2008 through 2018. (Tr. of June 21, 2022 Mot. Hr’g (“Tr.”) 39:9–41:4). Walmart made five additional disclosures to Plaintiffs after that ruling. (Schmidt Decl. ¶¶ 7–8, Dkt. No. 143.) Counsel for Plaintiffs in this case is also counsel for the plaintiffs in Kelley (Bland Decl. ¶ 1) and he argues that Walmart failed to produce 4,141 documents from the Kelley litigation that meet the Court’s criteria for disclosure in this case (Pls.’ Mem. Supp. Mot. Compel at 5). Walmart disagrees. (Walmart’s Mem. Opp’n Mot. Compel at 13–15; 17–22.)

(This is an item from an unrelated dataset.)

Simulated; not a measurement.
{"formula": "SiC", "space_group": "F-43m", "property": "point defect", "of": {"defect": "Na on Si's site"}, "method": {"name": "r²SCAN supercell at one k-point, searched from several starting structures in PBEsol, corrected for its size, and set against HSE06's band edges, with the energies of the states that are stable or nearly so from a larger supercell of 144 atoms", "program": "VASP 6.6.1, with our DFT code for the band edges and the permittivity, and pydefect 0.10.1 for the correction", "known_error": "This sort of defect wasn't checked systematically, but donors' levels deeper than 0.1 eV were 0.4 eV from measured ones on average, and anion vacancies' 0.6 eV; formation energies were 0.5 eV off for Schottky and Frenkel pairs, nearly all in halides, and a like calculation of neutral oxygen vacancies was 0.8 eV off; those tests had no larger supercell."}, "notes": ["The remaining notes are on the crystal's structure and ground state.", "The gap in r²SCAN is typically 20 to 30% too narrow, by our tests."], "caution": "Some of these results are doubtful; see the notes after them.", "values": {"host_band_gap_eV": 2.23, "stable_charges": [0, -1, -2], "further_charges_may_be_stable": true, "transition_levels": [{"charges": "0/-1", "above_valence_band_eV": 1.82, "below_conduction_band_eV": 0.41}, {"charges": "-1/-2", "above_valence_band_eV": 2.2, "below_conduction_band_eV": 0.03}], "formation_energy_with_fermi_level_at_valence_band_top_eV": {"+2": 6.75, "0": 6.32, "-1": 8.14, "-2": 10.34, "-3": 13.05}, "formation_energy_with_fermi_level_in_mid_gap_eV": 6.32, "growth_for_these_energies": {"favours_the_defect": "most", "chemical_potentials_from_elements_at_0_K_eV": {"Na": 0.0, "Si": -0.6}, "in_equilibrium_with": ["elemental Na", "solid NaC₆₄ from the Materials Project"]}, "unpaired_electrons": {"0": 3, "-1": 2, "-2": 1}, "capture_of_a_carrier": {"charge_before": -1, "captures": "hole", "zero_phonon_line_eV": 1.82, "relaxation_energy_eV": 0.39, "mean_phonon_energy_meV": 75, "huang_rhys_factor": 5.2, "classical_barrier_to_nonradiative_capture_eV": 1.29, "emission_peak_if_radiative_eV": 1.42, "emission_width_at_300_K_eV": 0.43}}, "structure": {"cell": {"a": 4.356}, "sites": [["Si", "4a", 0, 0, 0], ["C", "4c", 0.25, 0.25, 0.25]], "relaxed_in": "r²SCAN", "starting_structure": "a measured one from the Crystallography Open Database"}, "ground_state": {"method": "r²SCAN", "program": "our DFT code", "energy_above_hull_meV_per_atom": 0, "magnetic_order": "none"}, "notes_on_the_results": {"notes": ["Charges from +3 to −3 were calculated, in a supercell of 72 atoms whose images lie 9.7 Å apart. There, at one mean-value k-point, away from Γ, VASP relaxed 27 defect structures with PBEsol, and then, with r²SCAN, the best at each charge that the defect held. A relaxation stops, often at its first step in the second functional, once it is predicted to gain under 4 meV more in the first or 8 meV in the second, and that gain is counted. One that runs out of steps may have up to 50 meV left. The size correction (after Kumagai and Oba) uses a static permittivity of 9.8.", "Aligned by the mean electrostatic potential, HSE06's valence-band top lies 0.50 eV below r²SCAN's, and its conduction-band bottom 0.01 eV above r²SCAN's, whose gap is 1.72 eV with the supercell's settings. Unless it is said below, a deep level stays put while those edges move, so its depth changes by that edge's shift.", "With r²SCAN, VASP also relaxed the states that are stable or nearly so in a larger supercell, of 144 atoms whose images lie 12.7 Å apart, and corrected them likewise. That changed their energies by −0.01 eV at 0, −0.01 eV at −1 and −0.10 eV at −2. The results include those changes, while the structures, the relaxation that follows a capture and any other state's energy are the first cell's. Counting from the valence-band top, the first cell alone gave (0/−1) at 1.82 eV.", "No positive state was found to be stable in the gap (though the crossing (+2/0) lies only 0.21 eV inside the valence band).", "At a charge of −2, with one unpaired electron and 47% of the atoms' spin on two C, it has 4 C at 2.18 Å, where Si had 4 C at 1.89 Å. At a charge of −1, with two unpaired electrons and 57% of the atoms' spin on two C, it has 4 C at 2.19 Å, where Si had 4 C at 1.89 Å. At a charge of 0, with three unpaired electrons and 66% of the atoms' spin on four C, it has 4 C at 2.20 Å, where Si had 4 C at 1.89 Å.", "At a charge of −1 the defect can capture a hole from the valence-band top, which frees 1.82 eV. The atoms then move, by 1.0 amu^½ Å in mass-weighted distance, and give 0.39 eV to phonons, so the emission peaks at 1.42 eV. Of that relaxation, 0.11 eV is the correction for the cell's size, mostly for the ions' polarisation beyond it. The motion and its forces are only those within the cell. By the forces that set off that motion, the phonons' mean energy is 75 meV, and so the Huang–Rhys factor is 5.2. That makes the band 0.40 eV wide at half its height in the cold, and 0.43 eV at 300 K. The two states' parabolas cross 1.3 eV up, which is the classical barrier to capture without light. Any error in HSE06's gap passes into these energies. Stiff modes rule the phonons' mean energy, so the Huang–Rhys factor is a lower bound. In our tests in GaN, this method's emission peaks were 0.15 to 0.9 eV too low.", "That near the conduction-band bottom, and at so high a charge, (−1/−2) may not lie in the gap at all, given the error of the correction for the cell's size.", "These further numbers aren't settled. A state at a charge of +1 isn't counted, since a carrier is too loosely held for this method to be trusted on its energy. If it is counted, then by r²SCAN's own states, at +3, +2, +1, 0, −1, −2 and −3, (+1/0) lies 0.10 eV above the valence-band top. A carrier in a wide orbital is counted from its band edge there, and moves with it from r²SCAN to HSE06. The energy of so spread a hole depends on the cell. At its one k-point, the perfect crystal's highest filled level lies 0.10 eV below the valence-band top.", "The closed shell at a charge of −3 didn't come out stable, but may be, since in r²SCAN the size correction and the valence-band top's move to HSE06's come to over two thirds of its level's height.", "With the Fermi level at the valence-band top, the formation energy is 8.56 eV at a charge of +3. By these runs that charge is never stable, and in a larger cell the defect may not keep it.", "The supercell's shape and volume were held, and the strain around this Na reaches its images, so the formation energies may be too high or too low.", "At a charge of +2, where it isn't stable, the last carriers may be the band's own, which only so small a cell holds near the defect. The size correction reaches 2.4 eV in the first supercell, so the energy at a charge of −3 is less sure. Each charge's spin was chosen at a k-point that splits degenerate levels, and in PBEsol unless another came close there, so a higher one may be the true one. Only the nearest neighbours are listed, so longer bonds may be left out.", "The functionals r²SCAN, HSE06 and DD-RSH-CAM agree that this defect can turn negative (an acceptor level), and that it is stable at a charge of 0, −1 and −2. A level counts here however deep it is, and needn't dope the crystal. Further charges may be stable in each. Of the levels that can be compared, (−1/−2) differs most: r²SCAN, HSE06 and DD-RSH-CAM put it 99%, 89% and 89% of the way up their gaps, and differ by 10% of the gap. These results aren't independent: each hybrid starts from r²SCAN's structures and spins and tries no other charge, and r²SCAN takes HSE06's band edges.", "Across a series of dopants on Si's site in this crystal, r²SCAN, HSE06 and DD-RSH-CAM mostly agree on the trend of the levels that all three give as values. Among 16 dopants, 63 pairs of those levels have the same charges and lie at least 5% of the gap apart in some functional, and all three put 58 of these pairs in the same order. That leaves out any level that one of them doesn't settle, on which they may agree less. On whether a dopant can turn positive, negative, both or neither anywhere in the gap, they agree for 14 of the 20 whose stable charges all three give."]}, "run_times": {"this_property": ["Our DFT code, r²SCAN single point (2 atoms, 432 k-points): 3 s on 4 vCPUs (AMD EPYC).", "Our DFT code, HSE06 single point with band energies (2 atoms, 432 k-points, bands at 1 k-point): 4 s on 16 vCPUs (AMD EPYC).", "Our DFT code, r²SCAN single point with band energies (2 atoms, 10×10×10 k-mesh, bands at 4 k-points): 3 s on 4 vCPUs (AMD EPYC).", "Our DFT code, r²SCAN DFPT Γ-point phonons, permittivity and Born charges with their ground state (2 atoms, 432 k-points, further k-points of its own for the field's response): 5 s on 4 vCPUs (AMD EPYC).", "pydefect, finite-size charge corrections, 33 runs: 1 to 3 s each on 4 vCPUs (AMD EPYC), summing to 73 s.", "Its runs, timed or not, include those on the perfect crystal, and any on an element, but not those behind its hull of competing phases."]}}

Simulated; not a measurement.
{"material": "amorphous SiO₂/largely crystalline HfO₂ with an oxide layer of Zr, at 10.9×10¹⁴ cations/cm²", "family": "thinner and thicker dipole layers between amorphous silica and largely crystalline hafnia", "design": {"dopant": "Zr", "codopant": null, "share": 50, "cations": 12}, "added_cations_1e14_per_cm2": {"Zr": 10.88}, "method": "Learned potentials made this structure. NEP89 quenched the two films, and PET-MAD relaxed them, and then, with every mass set to 25 u, melted the middle of the stack at 5000 K, held it at 3200 K for 4.5 ps, cooled it to 1400 K in 9 ps and then to 100 K, and relaxed it. r²SCAN at 500 eV (PAW, Γ point, dipole correction) then relaxed it for up to 12 steps, towards 0.12 eV/Å. Atoms tagged 0 stayed where the potentials put them, and those tagged 2 moved as one body. The undoped stacks' and crystalline oxides' values were calculated beforehand in the DFT code, with the same PAW files. A threshold shift is the vacuum step of a blank, which is the same stack with a layer of HfO₂, less this stack's. The blank's layer has as many cations as this one. What HSE06 adds to the blank is taken from a blank with eight. No cell was tested for whether bonds still join the silica to the hafnia.", "check_against_measurements": "At this dose the method failed its check. With La, Al and Y, mean shifts from the blank were 0.37 V off, where predicting no shift gives 0.29, though the three came out in the measured order. From the stack with no layer, which wasn't the check's zero, they were 0.20 V off. The measured values were interpolated or scaled from other doses, and the other elements and quantities are unchecked at this one. No measured shift was compared for Zr.", "limits": "There is no silicon channel, gate metal or fixed charge, and the layer was put at the interface by hand. The potentials have no explicit long-range electrostatics. PET-MAD's energies favour large dipoles more than r²SCAN's do, so it probably exaggerates differences between layers. The slab's free faces can set its gap. The melt's height is fixed by an assumed volume for each oxide, which the added thickness mostly repeats.", "note": "This is one small glass. Its step scatters from glass to glass by 0.6 to 1.2 V, depending on the layer, so only the mean of many is a prediction. A state's shares are as the DFT code divides it among the atoms, and another division would give other shares.", "zero_of_the_shifts": "The blank only adds HfO₂ to HfO₂, which should shift nothing, yet its vacuum step lies 0.41 ± 0.05 V from that of the stack with no layer, for an unknown cause. So the zero of these shifts is unsure by about that much, and those from the blank were mostly more negative than the measured ones. This layer's mean shift is negative from the blank and positive from the stack with no layer, so the calculation doesn't show which way it moves a threshold.", "threshold_shift_of_all_cells_V": {"mean": -0.118, "standard_error": 0.066, "cells": 128, "mean_from_the_stack_with_no_layer": 0.292}, "r2SCAN": {"vacuum_step_hafnia_less_silica_eV": -0.621, "slab_gap_eV": 3.613, "highest_filled_state_shares": {"Si": 0.0, "O": 0.95, "Hf": 0.05, "Zr": 0.0}, "lowest_empty_state_shares": {"Si": 0.01, "O": 0.37, "Hf": 0.06, "Zr": 0.57}, "threshold_shift_V": -0.963, "largest_force_left_eV_per_angstrom": 0.116, "dopants": {"Zr": {"effective_coordination_number": 5.07, "oxygen_bond_angstrom": 2.073, "share_of_its_oxygens_on_Si": 0.26, "share_of_its_oxygens_on_Hf": 0.49}}, "Si_O_Si_bridges": 43, "oxygens_on_one_Si": 10, "O_O_bonds": 0}, "structure_from_the_learned_potentials": {"cell_angstrom": [10.5, 10.5, 30.0], "elements": "Si Si O O O O O Si O O Si O O O Si O O O Si O O Si Si O O O O Si O O O O Si O Si O Si O Si O O O O O Si O Si Si Si O O Si Si O O O O O O Si O O O O O Si O Si Si O Si O O O O Hf O Hf Hf Hf O O O O O O Hf Hf Hf O O O Hf Hf Hf O O O O O Hf O O O O Hf Hf O O Hf O Hf O O O Hf Hf O O O Hf Hf O O Hf O Hf Hf O Hf O Hf O O O O O O O O O O O O O Zr O O O O O O O O O Zr Zr O O O O O Zr Zr Zr O O Zr Zr Zr O O Zr Zr O O O O Zr O", "tags": "000111010100000011001001000110110001111011011111100000000101101100010110222122122112112112122112112122221111222212121212121111222122111111112222111111111111111111111111111111111111", "positions_angstrom": [[7.484, 8.54, 5.981], [7.099, 0.85, 5.97], [1.597, 6.34, 5.639], [6.08, 0.224, 12.177], [5.357, 4.485, 11.91], [8.413, 0.59, 11.14], [4.735, 9.194, 8.648], [2.49, 7.322, 10.963], [6.748, 2.186, 5.104], [0.459, 0.796, 10.828], [2.865, 2.581, 6.106], [6.34, 3.605, 7.214], [8.898, 7.745, 6.028], [1.711, 3.65, 5.67], [1.023, 4.974, 6.281], [5.766, 0.5, 6.87], [3.761, 6.339, 11.259], [7.024, 7.644, 12.623], [5.43, 6.338, 5.745], [4.28, 2.982, 5.466], [6.658, 2.488, 10.863], [6.027, 9.98, 8.12], [9.657, 0.68, 7.8], [9.646, 3.0, 11.074], [5.428, 6.012, 7.36], [2.886, 7.628, 7.596], [1.308, 4.886, 7.883], [3.865, 4.704, 11.312], [1.544, 6.389, 10.07], [9.919, 5.189, 6.089], [6.522, 0.27, 9.445], [10.337, 4.998, 12.655], [6.574, 5.019, 7.997], [10.076, 2.051, 8.594], [5.82, 3.424, 5.673], [1.475, 3.078, 9.939], [6.853, 0.888, 10.903], [2.825, 3.847, 12.228], [10.341, 3.977, 13.983], [6.456, 7.503, 5.315], [3.352, 1.589, 10.384], [9.849, 5.244, 9.911], [7.07, 8.876, 7.529], [1.89, 7.645, 12.422], [6.623, 4.09, 11.009], [6.53, 4.792, 9.563], [9.46, 4.582, 11.32], [5.231, 0.378, 13.561], [9.661, 10.194, 10.637], [3.097, 2.569, 7.706], [2.08, 8.963, 5.51], [1.762, 10.338, 6.34], [2.645, 7.499, 5.991], [8.332, 1.097, 6.99], [2.472, 10.2, 7.784], [7.482, 9.965, 5.17], [10.321, 6.966, 8.039], [2.709, 8.657, 10.063], [4.007, 6.961, 5.302], [0.542, 5.853, 8.979], [4.836, 1.636, 18.833], [2.395, 1.121, 5.585], [9.554, 10.059, 8.998], [3.805, 4.123, 9.772], [0.201, 0.15, 6.67], [9.241, 6.435, 6.918], [7.943, 5.784, 7.61], [0.124, 2.234, 10.073], [3.154, 8.936, 8.518], [9.71, 8.898, 11.55], [2.998, 2.783, 9.327], [5.884, 4.93, 5.017], [5.718, 4.282, 22.966], [5.72, 7.783, 22.96], [8.246, 0.789, 23.161], [0.717, 8.136, 17.288], [8.243, 7.787, 23.157], [4.461, 0.783, 24.544], [5.772, 0.896, 20.7], [9.711, 4.285, 24.556], [2.991, 7.78, 23.151], [7.05, 2.575, 21.199], [1.691, 2.584, 21.29], [0.471, 0.796, 22.962], [1.79, 5.733, 21.276], [4.011, 7.389, 19.896], [4.463, 4.281, 24.549], [2.735, 9.776, 14.998], [2.797, 9.163, 19.759], [5.751, 2.535, 24.923], [6.142, 9.979, 17.235], [0.467, 4.283, 22.973], [9.712, 7.786, 24.544], [8.177, 2.706, 19.075], [0.256, 4.3, 20.946], [3.312, 2.529, 24.978], [7.266, 8.196, 15.087], [7.092, 7.913, 19.173], [0.503, 9.538, 24.907], [0.688, 10.058, 16.021], [1.88, 9.534, 23.439], [0.469, 7.782, 22.962], [2.995, 0.786, 23.153], [3.313, 9.531, 24.965], [7.472, 5.94, 17.029], [0.464, 0.753, 20.795], [5.8, 4.202, 20.833], [2.31, 9.415, 17.786], [8.562, 6.041, 24.977], [9.715, 0.787, 24.547], [5.722, 0.793, 22.964], [1.876, 2.533, 23.452], [1.598, 0.24, 13.645], [5.751, 9.534, 24.911], [9.765, 2.546, 20.372], [7.128, 6.035, 23.449], [3.134, 2.678, 19.716], [8.243, 4.286, 23.169], [6.969, 9.56, 21.251], [3.313, 6.036, 24.975], [5.792, 7.927, 20.8], [7.13, 9.538, 23.448], [4.113, 4.543, 19.717], [2.227, 0.791, 19.518], [8.522, 9.621, 19.525], [7.354, 2.379, 17.113], [4.46, 7.78, 24.539], [1.875, 6.03, 23.451], [8.564, 9.536, 24.975], [2.611, 5.944, 19.463], [0.502, 6.038, 24.923], [7.127, 2.537, 23.454], [1.723, 9.627, 21.313], [9.577, 9.851, 21.067], [9.253, 8.268, 17.973], [4.508, 2.458, 21.183], [9.427, 5.604, 20.316], [10.274, 0.308, 18.764], [4.583, 9.742, 20.49], [8.906, 3.773, 14.696], [8.564, 2.536, 24.983], [5.751, 6.034, 24.916], [0.503, 2.533, 24.926], [2.992, 4.282, 23.166], [7.431, 0.797, 19.355], [8.722, 8.517, 13.366], [3.924, 1.276, 13.189], [0.508, 2.574, 13.454], [6.465, 6.068, 21.305], [7.918, 4.746, 11.726], [9.386, 4.021, 17.87], [1.968, 7.905, 15.534], [1.45, 7.588, 19.115], [4.567, 9.367, 14.011], [0.912, 4.73, 14.986], [1.448, 6.626, 14.066], [8.901, 6.046, 18.481], [5.943, 1.032, 14.83], [2.363, 2.698, 17.718], [0.118, 6.158, 17.296], [0.315, 2.177, 16.31], [3.565, 6.092, 14.302], [0.893, 4.105, 17.147], [5.511, 1.368, 16.838], [5.763, 7.279, 14.019], [10.102, 7.42, 14.219], [7.096, 4.328, 19.265], [4.275, 5.406, 16.012], [6.686, 8.118, 17.018], [7.314, 4.196, 16.007], [8.94, 10.381, 14.066], [5.28, 3.643, 16.32], [1.495, 0.857, 17.532], [10.436, 0.931, 14.67], [5.019, 7.27, 16.382], [2.712, 5.413, 17.303], [1.351, 4.28, 19.234], [6.211, 5.462, 14.738], [2.386, 1.862, 12.192], [3.374, 0.673, 16.184]]}, "structure_after_r2SCAN": {"cell_angstrom": [10.5, 10.5, 30.0], "elements": "Si Si O O O O O Si O O Si O O O Si O O O Si O O Si Si O O O O Si O O O O Si O Si O Si O Si O O O O O Si O Si Si Si O O Si Si O O O O O O Si O O O O O Si O Si Si O Si O O O O Hf O Hf Hf Hf O O O O O O Hf Hf Hf O O O Hf Hf Hf O O O O O Hf O O O O Hf Hf O O Hf O Hf O O O Hf Hf O O O Hf Hf O O Hf O Hf Hf O Hf O Hf O O O O O O O O O O O O O Zr O O O O O O O O O Zr Zr O O O O O Zr Zr Zr O O Zr Zr Zr O O Zr Zr O O O O Zr O", "tags": "000111010100000011001001000110110001111011011111100000000101101100010110222122122112112112122112112122221111222212121212121111222122111111112222111111111111111111111111111111111111", "positions_angstrom": [[7.484, 8.54, 5.981], [7.099, 0.85, 5.97], [1.597, 6.34, 5.639], [6.262, 0.171, 12.039], [5.45, 4.512, 11.859], [8.566, 0.568, 11.044], [4.735, 9.194, 8.648], [2.543, 7.323, 10.897], [6.748, 2.186, 5.104], [0.588, 0.774, 10.732], [2.865, 2.581, 6.106], [6.34, 3.605, 7.214], [8.898, 7.745, 6.028], [1.711, 3.65, 5.67], [1.023, 4.974, 6.281], [5.766, 0.5, 6.87], [3.85, 6.371, 11.096], [7.325, 7.713, 12.457], [5.43, 6.338, 5.745], [4.28, 2.982, 5.466], [6.8, 2.491, 10.837], [6.027, 9.98, 8.12], [9.657, 0.68, 7.8], [9.736, 2.971, 11.075], [5.428, 6.012, 7.36], [2.886, 7.628, 7.596], [1.308, 4.886, 7.883], [3.977, 4.749, 11.227], [1.531, 6.394, 10.077], [9.919, 5.189, 6.089], [6.603, 0.299, 9.377], [10.517, 5.037, 12.497], [6.574, 5.019, 7.997], [10.076, 2.051, 8.594], [5.82, 3.424, 5.673], [1.547, 3.084, 9.915], [7.016, 0.895, 10.812], [2.949, 3.91, 12.154], [10.654, 4.046, 13.813], [6.456, 7.503, 5.315], [3.48, 1.613, 10.323], [9.855, 5.184, 9.83], [7.07, 8.876, 7.529], [2.06, 7.711, 12.366], [6.729, 4.088, 10.994], [6.59, 4.788, 9.556], [9.545, 4.559, 11.27], [5.517, 0.464, 13.442], [9.816, 10.168, 10.56], [3.097, 2.569, 7.706], [2.08, 8.963, 5.51], [1.762, 10.338, 6.34], [2.645, 7.499, 5.991], [8.332, 1.097, 6.99], [2.472, 10.2, 7.784], [7.482, 9.965, 5.17], [10.321, 6.966, 8.039], [2.692, 8.68, 10.037], [4.007, 6.961, 5.302], [0.549, 5.854, 8.967], [5.344, 1.844, 18.584], [2.395, 1.121, 5.585], [9.62, 10.011, 8.938], [3.888, 4.151, 9.694], [0.201, 0.15, 6.67], [9.241, 6.435, 6.918], [7.943, 5.784, 7.61], [0.204, 2.226, 10.05], [3.154, 8.936, 8.518], [9.945, 8.874, 11.451], [3.065, 2.808, 9.305], [5.884, 4.93, 5.017], [6.345, 4.555, 22.655], [6.347, 8.056, 22.648], [8.872, 1.062, 22.849], [1.18, 8.348, 17.124], [8.869, 8.06, 22.846], [5.088, 1.055, 24.232], [6.324, 1.141, 20.418], [10.338, 4.558, 24.244], [3.618, 8.052, 22.839], [7.627, 2.852, 20.854], [2.272, 2.837, 20.991], [1.098, 1.068, 22.651], [2.38, 5.985, 20.976], [4.592, 7.658, 19.535], [5.09, 4.554, 24.238], [3.099, 9.938, 14.932], [3.381, 9.434, 19.43], [6.378, 2.808, 24.612], [6.488, 10.132, 17.04], [1.094, 4.556, 22.661], [10.338, 8.059, 24.233], [8.702, 2.93, 18.844], [0.819, 4.55, 20.663], [3.939, 2.801, 24.667], [7.55, 8.368, 14.893], [7.603, 8.087, 18.908], [1.13, 9.81, 24.595], [1.066, 10.223, 15.884], [2.506, 9.806, 23.128], [1.096, 8.054, 22.65], [3.622, 1.059, 22.842], [3.939, 9.804, 24.653], [7.943, 6.184, 16.766], [1.029, 0.985, 20.518], [6.35, 4.481, 20.52], [2.874, 9.642, 17.43], [9.188, 6.314, 24.666], [10.342, 1.06, 24.236], [6.349, 1.066, 22.653], [2.502, 2.806, 23.141], [1.907, 0.337, 13.542], [6.378, 9.807, 24.6], [10.342, 2.785, 20.073], [7.754, 6.308, 23.137], [3.685, 2.938, 19.43], [8.87, 4.559, 22.858], [7.542, 9.796, 20.945], [3.94, 6.308, 24.664], [6.325, 8.176, 20.528], [7.757, 9.81, 23.136], [4.673, 4.802, 19.381], [2.773, 1.042, 19.211], [9.072, 9.844, 19.309], [7.813, 2.564, 16.902], [5.087, 8.053, 24.227], [2.502, 6.303, 23.14], [9.191, 9.809, 24.664], [3.166, 6.205, 19.17], [1.128, 6.31, 24.612], [7.754, 2.81, 23.143], [2.334, 9.89, 21.001], [10.143, 10.096, 20.838], [9.762, 8.469, 17.811], [5.081, 2.736, 20.888], [9.96, 5.828, 20.064], [10.811, 0.487, 18.529], [5.138, 9.996, 20.25], [9.238, 3.836, 14.543], [9.19, 2.808, 24.671], [6.378, 6.307, 24.604], [1.13, 2.805, 24.614], [3.618, 4.555, 22.855], [7.979, 1.011, 19.078], [9.021, 8.538, 13.294], [4.227, 1.389, 13.096], [0.791, 2.628, 13.303], [7.03, 6.326, 20.995], [8.018, 4.74, 11.715], [9.846, 4.246, 17.617], [2.357, 8.062, 15.385], [2.014, 7.87, 18.892], [4.868, 9.471, 13.923], [1.249, 4.807, 14.775], [1.767, 6.737, 14.035], [9.331, 6.289, 18.264], [6.346, 1.148, 14.614], [2.854, 2.955, 17.439], [0.582, 6.382, 17.093], [0.736, 2.358, 16.118], [3.926, 6.238, 14.098], [1.325, 4.312, 16.935], [5.978, 1.559, 16.606], [6.043, 7.413, 13.835], [10.396, 7.459, 14.192], [7.619, 4.594, 18.934], [4.675, 5.498, 15.777], [7.011, 8.264, 16.828], [7.729, 4.389, 15.849], [9.289, 10.421, 13.924], [5.712, 3.763, 16.113], [1.997, 1.111, 17.285], [10.724, 1.023, 14.558], [5.359, 7.378, 16.22], [3.124, 5.653, 17.033], [1.901, 4.533, 18.972], [6.575, 5.623, 14.571], [2.614, 1.898, 12.157], [3.783, 0.953, 15.948]]}, "run_times": ["melt and quench of 2 cells with the learned potential PET-MAD, 64 runs (180 atoms): 3,702 to 5,894 s each on 4 vCPUs (AMD EPYC, Intel Xeon).", "r²SCAN relaxation, 128 runs (180 atoms): 91 to 1,520 s each on 16 vCPUs (AMD EPYC, Intel Xeon).", "HSE06 single point, 4 runs (180 atoms): 464 to 622 s each on 16 vCPUs (AMD EPYC)."]}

Walmart replies that “if documents produced in Kelley relate to Ultra Duster, are within 2008 and 2018, and are responsive to Plaintiffs’ requests for production in this case, then they should be produced, and they have.” (Id. at 9.) Walmart further argues that it need not produce a case file that it was ordered to produce in Kelley—the litigation file in Grieco v. Merrill, No. 50-2012-CA-021342-MB(AD), 2017 WL 11588163, a state court case from

Florida—because this Court did not require Walmart to disclose case files from other litigation. (Id. at 14–15 (citing Tr. 36:19–25, 37:4–8).) II. GOVERNING LAW Parties in civil cases can discover nonprivileged information “relevant to any party’s claim or defense.” Fed. R. Civ. P. 26(b)(1). The requesting party has the burden of showing

the information’s relevance. Sherman v. Sheffield Fin., LLC, 338 F.R.D. 247, 252 (D. Minn. Apr. 26, 2021) (citing Hofer v. Mack Trucks, Inc., 981 F.2d 377, 380 (8th Cir. 1992)). Then, “the party resisting production bears the burden of establishing lack of relevancy or undue burden.” Inline Packaging, LLC v. Graphic Packaging Int’l, Inc., No. 15-CV-3183 (ADM/LIB), 2016 WL 6997113, at *7 (D. Minn. Sept. 6, 2016) (quoting Saint Paul Reinsurance Co. v. Com. Fin. Corp., 198 F.R.D. 508, 511 (N.D. Iowa Nov. 22, 2000)). This

is a broad disclosure standard but it is not boundless; parties can discover only that information which is “proportional to the needs of the case,” considering “the importance of the issues,” “the amount in controversy,” “the parties’ relative access to relevant information,” their resources, how important the discovery is in resolving the issues, and “whether the burden or expense of the proposed discovery outweighs its likely benefit.” Fed. R. Civ. P. 26(b)(1).